■ **Excerpt to read**
————————
That last property is the whole reason the dish works. Túró warmed through in a pan of hot pasta softens slightly at the edges and stays granular in the middle, so every mouthful has distinct pale curds against slippery pasta. A cheese that melts turns the plate into a beige sauce, and a beige sauce is a different and worse dish.

What to use if your local shop has never heard of it, in descending order of accuracy:

Dry curd cheese or farmer’s cheese (the pressed, crumbly, essentially fat-free-to-medium sort sold in Polish, Baltic and Russian delis as twaróg or tvorog) is the same animal under a different passport. Buy the półtłusty or semi-fat grade. This is the answer.

Full-fat cottage cheese, drained hard in a sieve lined with muslin for two hours in the fridge, then squeezed. It is wetter and the curds are rounder, but it behaves correctly under heat.

Ricotta is a poor substitute. It is made from whey rather than curd, it is sweeter, and it slumps rather than crumbles. It will produce something edible that is not this dish.
————————
■ **Problem statement**
According to the excerpt on túró and its substitutes, which grade of dry curd cheese or farmer’s cheese should one buy? Please answer in a few words.
————————
{"compound": "Rh(EtCp)(cod) adsorbed on Rh(111) precovered with 1.3 (EtCp) per nm²", "system": "1.57 nm² cell, cod: 1,5-cyclooctadiene", "method": "rev-vdW-DF2", "shortest bond from adsorbate C to surface Rh [Å]": 2.25, "longest C-C bond length within the adsorbate [Å]": 1.54, "longest Rh-C bond length within the adsorbate [Å]": 2.40}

Crystal; Space group; Theory; Remark; Formation energy [eV/atom]; measured
Mg3Sc2Co2 intermetallic; No. 12; GGA-PBEsol; -; -0.11; -
La8Ga6AlTl intermetallic; No. 42; r²SCAN; doubtful: it includes the strain energy of another functional's geometry; -0.62; -
palladium fluoride PdF2; No. 225; RPA@r²SCAN; -; -0.85; PdF2 (P42/mnm): formation enthalpy = -495 kJ/mol, or -1.71 eV per atom (at 298 K, by solution calorimetry)
NiCu5 intermetallic; No. 164; MACE-MPA-0 (machine-learned potential); -; 0.00; -
C18Cl12; C2/c; rVV10; -; -0.08; -
NiFeBaP2O8; No. 146; OFR2; doubtful: it includes the strain energy of another functional's geometry; -2.10; -
yttrium bismuth telluride Y2BiTe; No. 227; GGA-PBEsol; -; -1.20; -
beta-Fe2PO5; -; GGA-PBEsol; not the ground state; -1.69; -
cesium cadmium aluminum phosphide CsCdAlP2; No. 12; HSE; -; -0.45; -
Sr2SI2; No. 166; r²SCAN+D3(BJ); -; -2.31; -
FeNi3 intermetallic; No. 139; HSE; doubtful: it includes the strain energy of another functional's geometry; -0.17; -
lead ruthenium iron oxide Pb3RuFe2O9; No. 123; rMS-RPBEl; doubtful; -0.89; -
————————
■ **Answer box**
The półtłusty or semi-fat grade.